Wednesday, 3 August 2011

Phew! Glad that's done.

The heat and humidity continue unabated. However, I continue to log the miles and I have not had to bail on a run. Last week's schedule included a tempo session of nine miles with four at tempo pace. There is much debate on what tempo/lactate threshold pace is; for me it is whatever you consider half-marathon effort.
I got out the door reasonably early at a little after 7am to beat the worst of the conditions. The first two miles went okay and my first tempo effort mile elapsed in 06:44, mile two was a surprisingly fast 06:29. Now things got interesting.

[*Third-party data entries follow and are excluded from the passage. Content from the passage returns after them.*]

Si 9.806 10.756 24.802
Si 4.806 2.43 24.904
O 4.132 3.888 24.924
Si 0.331 4.352 25.069
Si 11.098 1.597 25.208
O 8.142 6.021 25.323
Si 7.268 9.413 25.306
O 1.13 1.039 25.656
O 3.45 6.223 25.719
O 5.937 10.202 25.72
Si 9.688 6.212 25.785
Si 2.761 1.082 25.975
O 10.139 7.724 25.997
Si 1.382 8.216 26.197
O 5.219 1.83 26.368
O 9.978 10.756 26.417

A periodic cell (Hf50O177Si39, charge -2), relaxed in r2SCAN:
266
Lattice="11.4649 0 0 0.1224 11.5557 0 0 0 26.6217" pbc="T T T"
O 10.511 1.835 0.12
O 0.544 4.084 0.065
O 2.883 8.64 0.099
O 7.942 8.836 0.119
O 3.46 11.316 0.089
O 1.157 6.737 0.189
O 6.17 4.161 0.295
O 2.778 2.295 0.503
O 9.658 5.301 0.535
O 0.593 9.319 0.521
O 7.461 0.25 0.626
Hf 5.683 11.409 0.722
O 5.446 7.011 0.786
Hf 3.533 6.78 1
Hf 10.001 9.021 0.999
Hf 0.792 2.233 1.249
Hf 7.77 4.489 1.25
Hf 9.13 0.785 1.423
Hf 4.746 3.193 1.398
Hf 0.145 5.587 1.603
Hf 2.421 10.098 1.57
O 3.621 4.882 1.747
Hf 6.83 7.98 1.697
O 1.218 0.323 1.793
O 8.329 2.688 1.801
O 5.87 9.726 1.889
O 10.641 7.355 1.998
O 5.488 1.442 2.35
O 10.147 10.687 2.402
O 7.762 6.16 2.464
O 0.93 3.773 2.557
O 3.308 8.363 2.568
O 8.627 8.668 2.725
O 10.832 1.743 2.757
O 6.307 4.013 2.816
O 1.719 6.283 2.796
O 3.884 10.973 2.772
O 3.556 2.846 3.236
O 10.357 5.121 3.243
O 8.159 0.562 3.287
O 1.268 9.741 3.283
O 5.913 7.587 3.51
Hf 0.234 0.01 3.691
Hf 7.162 2.298 3.705
Hf 2.632 4.616 3.719
Hf 9.511 6.977 3.734
Hf 4.858 9.358 3.767
Hf 3.984 1.053 4.058
Hf 8.688 10.304 4.125
Hf 10.884 3.349 4.19
Hf 6.339 5.684 4.192
Hf 1.788 7.935 4.155
O 6.674 10.044 4.448
O 1.96 0.751 4.454
O 8.875 3.038 4.499
O 4.339 5.392 4.454
O 11.246 7.567 4.555
O 5.881 1.32 5.018
O 1.339 3.632 5.115
O 8.247 5.931 5.115
O 3.664 8.256 5.143
O 10.58 10.552 5.052
O 11.181 1.469 5.361
O 6.623 3.782 5.376
O 2.077 6.079 5.397
O 8.967 8.394 5.369
O 4.399 10.73 5.351
O 3.614 2.037 5.918
O 8.308 11.293 5.93
O 10.514 4.373 5.966
O 5.972 6.575 6.049
O 1.382 8.964 5.953
Hf 6.308 10.962 6.321
Hf 1.616 1.717 6.359
Hf 8.497 4.035 6.37
Hf 3.937 6.354 6.384
Hf 10.857 8.622 6.375
Hf 5.336 2.752 6.736
Hf 9.948 0.395 6.769
Hf 0.793 5.054 6.817
Hf 7.715 7.343 6.809
Hf 3.134 9.655 6.764
O 8.978 2.222 7.128
O 4.37 4.532 7.12
O 6.727 9.118 7.085
O 2.225 11.459 7.129
O 11.327 6.844 7.222
O 6.22 1.048 7.627
O 1.689 3.351 7.728
O 4.026 7.952 7.72
O 10.856 10.236 7.656
O 8.593 5.628 7.767
O 4.795 10.509 7.935
O 0.125 1.256 7.97
O 7.022 3.62 7.982
O 2.458 5.92 8.024
O 9.352 8.163 8.031
O 8.813 0.071 8.523
O 4.314 2.453 8.555
O 11.183 4.688 8.62
O 2.13 9.356 8.575
O 6.694 7.031 8.663
Hf 7.899 1.861 8.918
Hf 3.338 4.223 8.996
Hf 5.662 8.798 8.958
Hf 10.243 6.488 9.074
Hf 1.302 11.172 9.057
Hf 4.601 0.582 9.296
Hf 0.225 2.85 9.396
Hf 7.112 5.201 9.444
Hf 9.403 9.828 9.365
Hf 2.511 7.557 9.479
O 7.382 9.515 9.728
O 9.649 2.439 9.844
O 5.108 4.923 9.818
O 0.532 7.09 9.895
O 6.549 0.846 10.222
O 11.274 10.139 10.201
O 4.457 7.676 10.289
O 2.065 3.208 10.354
O 8.983 5.373 10.408
O 7.341 3.293 10.518
O 5.085 10.233 10.51
O 0.448 1.042 10.58
O 2.828 5.623 10.622
O 9.698 7.9 10.709
O 4.281 1.553 11.065
O 2.078 8.777 11.126
O 8.978 10.931 11.127
O 11.268 3.879 11.261
Hf 2.328 1.18 11.542
O 6.734 6.138 11.482
Hf 9.235 3.593 11.577
Hf 4.711 6.011 11.582
Hf 7.043 10.425 11.616
Hf 0.114 8.221 11.698
Hf 6.112 2.179 11.781
Hf 10.784 11.48 11.819
Hf 3.669 9.83 11.898
Hf 1.571 4.593 12.05
O 5.014 3.905 12.368
Hf 8.43 7.008 12.359
O 7.62 8.756 12.392
O 1.426 6.838 12.581
O 11.004 9.78 12.73
O 7.233 0.648 12.787
O 9.664 1.63 12.776
O 2.558 2.953 12.888
O 3.932 7.874 12.88
O 7.619 3.044 13.017
O 3.393 11.521 13.006
O 0.723 0.604 13.133
O 9.355 4.894 13.098
O 5.498 10.455 13.054
O 3.365 5.489 13.221
O 10.472 7.034 13.17
Si 4.045 3.191 13.493
Si 2.745 6.965 13.512
O 4.861 1.738 13.595
Si 8.249 1.659 13.588
O 0.482 4.742 13.689
Si 10.591 5.547 13.931
Si 4.721 0.018 14.084
O 1.641 9.785 14.237
O 8.049 6.894 14.353
Si 0.895 11.264 14.459
O 3.996 3.713 14.987
O 2.332 7.38 15.036
O 10.856 11.005 15.081
O 5.963 0.307 15.203
O 8.177 1.584 15.209
O 4.029 10.759 15.278
O 10.387 5.377 15.542
Si 1.573 8.732 15.491
O 8.912 9.13 15.512
O 1.621 0.37 15.693
Si 8.19 7.669 15.732
O 11.464 8.536 15.795
Si 10.347 9.72 15.937
Si 6.797 1.317 16.084
O 6.018 2.728 16.404
Si 4.627 3.556 16.441
O 6.732 7.841 16.398
Si 2.903 10.986 16.367
O 2.273 9.515 16.74
O 4.809 5.081 16.934
O 9.006 6.931 16.966
Si 10.217 5.872 17.058
O 3.487 2.825 17.328
O 10.28 10.185 17.476
O 7.147 0.7 17.554
O 0.109 6.588 17.586
O 3.319 0.18 17.693
O 4.526 7.665 17.653
Si 6.031 8.286 17.759
O 6.22 9.872 17.871
Si 4.158 6.115 17.983
O 2.572 5.949 18.121
O 9.962 4.706 18.21
Si 3.032 1.649 18.314
Si 6.987 11.074 18.626
O 1.458 1.754 18.656
Si 1.163 6.353 18.774
Si 10.041 10.543 19.011
O 6.615 7.679 19.17
O 8.436 10.669 19.273
O 10.714 0.35 19.36
O 4.859 5.719 19.388
O 3.946 1.798 19.633
Si 10.659 4.373 19.663
O 0.613 5.155 19.715
O 1.307 7.692 19.652
Si 0.334 1.463 19.785
O 5.947 11.455 19.811
O 10.938 2.814 19.949
O 10.71 9.38 19.94
Si 6.101 6.461 20.093
O 7.336 5.461 20.332
O 1.79 10.119 20.424
Si 0.699 8.911 20.492
Si 4.79 0.836 20.613
O 9.759 4.861 20.924
O 1.129 0.998 21.146
O 3.646 0.023 21.474
O 5.779 1.758 21.485
Si 2.168 11.251 21.535
Si 8.295 5.018 21.555
O 5.501 6.877 21.555
O 5.205 4.236 22.006
O 7.723 3.594 22.143
O 0.546 8.485 22.055
Si 6.213 3.019 22.369
Si 5.035 5.736 22.609
O 8.278 6.187 22.702
O 1.712 10.629 22.987
O 3.541 5.873 23.141
Si 0.751 9.352 23.406
O 6.045 2.471 23.891
O 6.001 5.827 23.903
O 10.779 9.831 23.944
Si 7.394 6.607 24.017
O 10.117 0.709 24.345
O 7.112 8.17 24.269
O 11.252 2.977 24.431
O 1.707 4.686 24.364
O 8.28 10.407 24.504
O 3.527 1.429 24.588
Si 3.214 5.188 24.587
O 1.349 8.438 24.596
O 10.71 5.494 24.762
Si 9.806 10.768 24.814
Si 4.802 2.43 24.907
O 4.138 3.893 24.922
Si 0.337 4.357 25.082
Si 11.101 1.602 25.222
O 8.156 6.027 25.326
Si 7.271 9.418 25.317
O 1.13 1.031 25.655
O 3.446 6.219 25.745
O 5.941 10.207 25.727
Si 9.7 6.222 25.792
Si 2.76 1.082 25.982
O 10.144 7.737 25.996
Si 1.383 8.226 26.2
O 5.222 1.834 26.369
O 9.981 10.762 26.426

A periodic cell (Hf50O177Si39, charge -1, net moment 1 μB), relaxed in r2SCAN:
266
Lattice="11.4649 0 0 0.1224 11.5557 0 0 0 26.6217" pbc="T T T"
O 10.506 1.839 0.12
O 0.544 4.085 0.062
O 2.885 8.641 0.098
O 7.943 8.839 0.121
O 3.456 11.318 0.092
O 1.163 6.74 0.195
O 6.162 4.16 0.299
O 2.78 2.296 0.505
O 9.658 5.302 0.541
O 0.594 9.32 0.515
O 7.459 0.256 0.625
Hf 5.684 11.408 0.705
O 5.452 7.012 0.78
Hf 3.54 6.78 0.985
Hf 10.002 9.021 0.991
Hf 0.791 2.236 1.241
Hf 7.766 4.493 1.245
Hf 9.13 0.788 1.415
Hf 4.737 3.19 1.389
Hf 0.144 5.589 1.596
Hf 2.418 10.098 1.563
Hf 6.83 7.985 1.691
O 1.215 0.324 1.794
O 8.324 2.692 1.807
O 3.621 4.888 1.754
O 5.867 9.729 1.892
O 10.643 7.359 2.006
O 5.484 1.447 2.356
O 10.144 10.691 2.405
O 7.76 6.164 2.466
O 0.925 3.777 2.554
O 3.304 8.364 2.571
O 8.626 8.671 2.727
O 10.831 1.746 2.758
O 6.305 4.019 2.821
O 1.71 6.283 2.808
O 3.875 10.97 2.78
O 3.541 2.843 3.228
O 10.352 5.123 3.246
O 8.154 0.563 3.287
O 1.258 9.737 3.276
O 5.907 7.586 3.509
Hf 0.23 0.007 3.679
Hf 7.157 2.3 3.697
Hf 2.631 4.617 3.71
Hf 9.511 6.978 3.728
Hf 4.854 9.357 3.762
Hf 3.985 1.055 4.045
Hf 1.788 7.939 4.146
Hf 8.685 10.306 4.112
Hf 10.878 3.354 4.178
Hf 6.335 5.686 4.185
O 1.957 0.744 4.459
O 8.872 3.036 4.507
O 4.336 5.388 4.468
O 6.672 10.041 4.453
O 11.247 7.568 4.566
O 5.877 1.319 5.025
O 1.331 3.633 5.113
O 8.24 5.93 5.119
O 10.571 10.554 5.053
O 3.661 8.253 5.152
O 11.178 1.47 5.363
O 6.618 3.779 5.383
O 2.074 6.081 5.408
O 8.966 8.393 5.373
O 4.396 10.728 5.359
O 3.608 2.056 5.901
O 1.382 8.992 5.941
O 8.304 11.3 5.93
O 10.512 4.38 5.97
O 5.969 6.579 6.054
Hf 1.614 1.729 6.332
Hf 6.306 10.958 6.314
Hf 8.494 4.042 6.363
Hf 3.937 6.351 6.383
Hf 10.861 8.627 6.365
Hf 9.939 0.402 6.749
Hf 5.331 2.746 6.726
Hf 0.789 5.062 6.805
Hf 7.714 7.342 6.799
Hf 3.134 9.656 6.761
O 8.991 2.232 7.141
O 4.371 4.526 7.134
O 6.724 9.116 7.091
O 11.331 6.854 7.231
O 2.251 11.487 7.16
O 6.219 1.046 7.638
O 1.672 3.351 7.726
O 4.014 7.957 7.734
O 10.888 10.259 7.657
O 8.592 5.636 7.772
O 4.798 10.505 7.946
O 0.133 1.265 7.977
O 7.022 3.616 7.988
O 2.459 5.92 8.033
O 9.356 8.178 8.028
O 8.815 0.069 8.516
O 4.272 2.416 8.541
O 11.178 4.697 8.63
O 2.081 9.335 8.552
O 6.688 7.027 8.669
Hf 7.91 1.863 8.914
Hf 3.333 4.21 8.988
Hf 5.665 8.791 8.957
Hf 1.225 11.142 8.998
Hf 10.241 6.502 9.074
Hf 4.658 0.577 9.294
Hf 0.197 2.874 9.394
Hf 7.116 5.199 9.441
Hf 9.39 9.827 9.358
Hf 2.506 7.555 9.473
O 7.383 9.515 9.73
O 5.108 4.902 9.825
O 9.659 2.412 9.872
O 0.535 7.098 9.907
O 6.555 0.841 10.222
O 11.268 10.137 10.197
O 2.057 3.164 10.339
O 4.441 7.685 10.311
O 8.987 5.367 10.409
O 7.349 3.285 10.523
O 5.1 10.226 10.521
O 0.505 0.999 10.556
O 2.825 5.602 10.614
O 9.699 7.904 10.707
O 4.286 1.561 11.055
O 2.078 8.835 11.126
O 8.973 10.944 11.117
O 11.273 3.863 11.268
O 6.734 6.132 11.485
Hf 2.336 1.194 11.576
Hf 9.23 3.6 11.591
Hf 4.716 5.986 11.578
Hf 7.052 10.423 11.623
Hf 0.111 8.234 11.702
Hf 6.119 2.181 11.787
Hf 10.764 11.504 11.81
Hf 3.713 9.765 11.918
Hf 1.571 4.598 12.046
O 5.02 3.896 12.388
Hf 8.431 7.005 12.371
O 7.626 8.755 12.39
O 1.446 6.853 12.553
O 10.982 9.809 12.711
O 7.233 0.654 12.79
O 9.665 1.629 12.79
O 2.563 2.95 12.878
O 3.94 7.879 12.908
O 7.623 3.048 13.025
O 3.398 11.486 12.954
O 0.741 0.587 13.107
O 9.371 4.901 13.103
O 5.515 10.438 13.068
O 3.365 5.49 13.216
O 10.483 7.046 13.168
Si 4.047 3.181 13.507
Si 2.741 6.963 13.52
O 4.845 1.717 13.59
Si 8.248 1.662 13.605
O 0.497 4.767 13.682
Si 10.601 5.563 13.942
Si 4.743 0.008 14.092
O 1.626 9.772 14.223
O 8.061 6.899 14.354
Si 0.886 11.253 14.448
O 3.973 3.692 14.997
O 2.311 7.373 15.035
O 10.845 11.009 15.059
O 5.971 0.301 15.209
O 8.173 1.585 15.221
O 4.012 10.766 15.254
O 10.402 5.388 15.546
Si 1.562 8.732 15.493
O 8.905 9.139 15.511
O 1.614 0.37 15.671
Si 8.193 7.674 15.74
O 11.453 8.549 15.798
Si 10.337 9.735 15.94
Si 6.793 1.316 16.102
O 6.006 2.726 16.397
O 6.732 7.834 16.395
Si 2.897 10.994 16.358
Si 4.618 3.558 16.453
O 2.274 9.522 16.727
O 4.807 5.091 16.916
O 9.017 6.939 16.965
Si 10.229 5.881 17.068
O 3.484 2.84 17.351
O 10.277 10.22 17.469
O 7.137 0.704 17.569
O 0.121 6.599 17.589
O 3.326 0.193 17.67
O 4.529 7.668 17.651
Si 6.035 8.285 17.761
O 6.229 9.871 17.861
Si 4.163 6.117 17.981
O 2.578 5.95 18.119
O 9.972 4.713 18.213
Si 3.034 1.648 18.324
Si 6.986 11.067 18.637
O 1.46 1.737 18.662
Si 1.173 6.358 18.78
Si 10.043 10.548 19.015
O 6.621 7.678 19.168
O 8.438 10.665 19.276
O 10.711 0.353 19.379
O 4.875 5.71 19.375
O 3.952 1.782 19.638
Si 10.668 4.377 19.669
O 0.621 5.161 19.718
O 1.324 7.698 19.654
Si 0.336 1.463 19.798
O 5.942 11.433 19.82
O 10.717 9.373 19.92
O 10.947 2.818 19.95
Si 6.11 6.456 20.09
O 7.347 5.46 20.333
O 1.79 10.127 20.429
Si 0.704 8.915 20.49
Si 4.793 0.824 20.624
O 9.768 4.863 20.928
O 1.133 1.003 21.159
O 3.648 0.021 21.49
O 5.791 1.748 21.485
O 5.504 6.87 21.549
Si 2.169 11.254 21.545
Si 8.303 5.014 21.558
O 5.211 4.228 22.002
O 7.73 3.589 22.143
O 0.539 8.49 22.052
Si 6.221 3.013 22.365
Si 5.038 5.728 22.602
O 8.283 6.179 22.71
O 1.709 10.629 22.995
O 3.543 5.863 23.134
Si 0.75 9.349 23.405
O 6.047 2.468 23.89
O 5.999 5.822 23.902
Si 7.392 6.598 24.018
O 10.78 9.824 23.956
O 10.117 0.708 24.344
O 7.115 8.163 24.271
O 11.248 2.98 24.428
O 1.707 4.685 24.363
O 8.279 10.408 24.506
O 3.526 1.425 24.587
Si 3.216 5.182 24.579
O 1.349 8.429 24.593
O 10.708 5.496 24.765
Si 9.805 10.768 24.814
Si 4.803 2.426 24.9
O 4.136 3.887 24.928
Si 0.336 4.358 25.077
Si 11.097 1.606 25.219
O 8.149 6.022 25.336
Si 7.273 9.413 25.311
O 1.127 1.042 25.666
O 3.448 6.214 25.739
O 5.941 10.2 25.727
Si 9.696 6.218 25.793
Si 2.759 1.084 25.979
O 10.143 7.732 26.004
Si 1.385 8.225 26.194
O 5.22 1.829 26.367
O 9.977 10.767 26.43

To prevent me from chasing numbers, that would be completely unattainable in the conditions I adopted the strategy of ignoring the Garmin until I heard the lap beep and run by feel.. This worked well and I felt 'comfortably uncomfortable' after the first two miles. The third mile was brutal and I began to feel awful pretty quickly and was glad to hear the lap beep go at 06:34. Mile four did not get much better and I was mighty pleased when the lap beep sounded and I managed a split of 06:57.
The average heart rate for the tempo section was 171. This is not especially high and I would consider it only marginally high if you wanted to sustain the effort for 13.1. How rotten I felt really emphasised how high humidity undermines the body's ability to dissipate heat through the evaporation of sweat. Before completing the cool down miles I had to sit down on a piece of decorative marble outside an office building and watch as a pool of sweat formed at my feet. Once I felt less nauseous I zipped up the man suit and did the cool down miles. Needless to say I am looking forward to September and I trawl Groupon daily for discounted temporary gym membership so I can bask in the glow of an air conditioned atmosphere. I never thought I would ever desire running on a treadmill!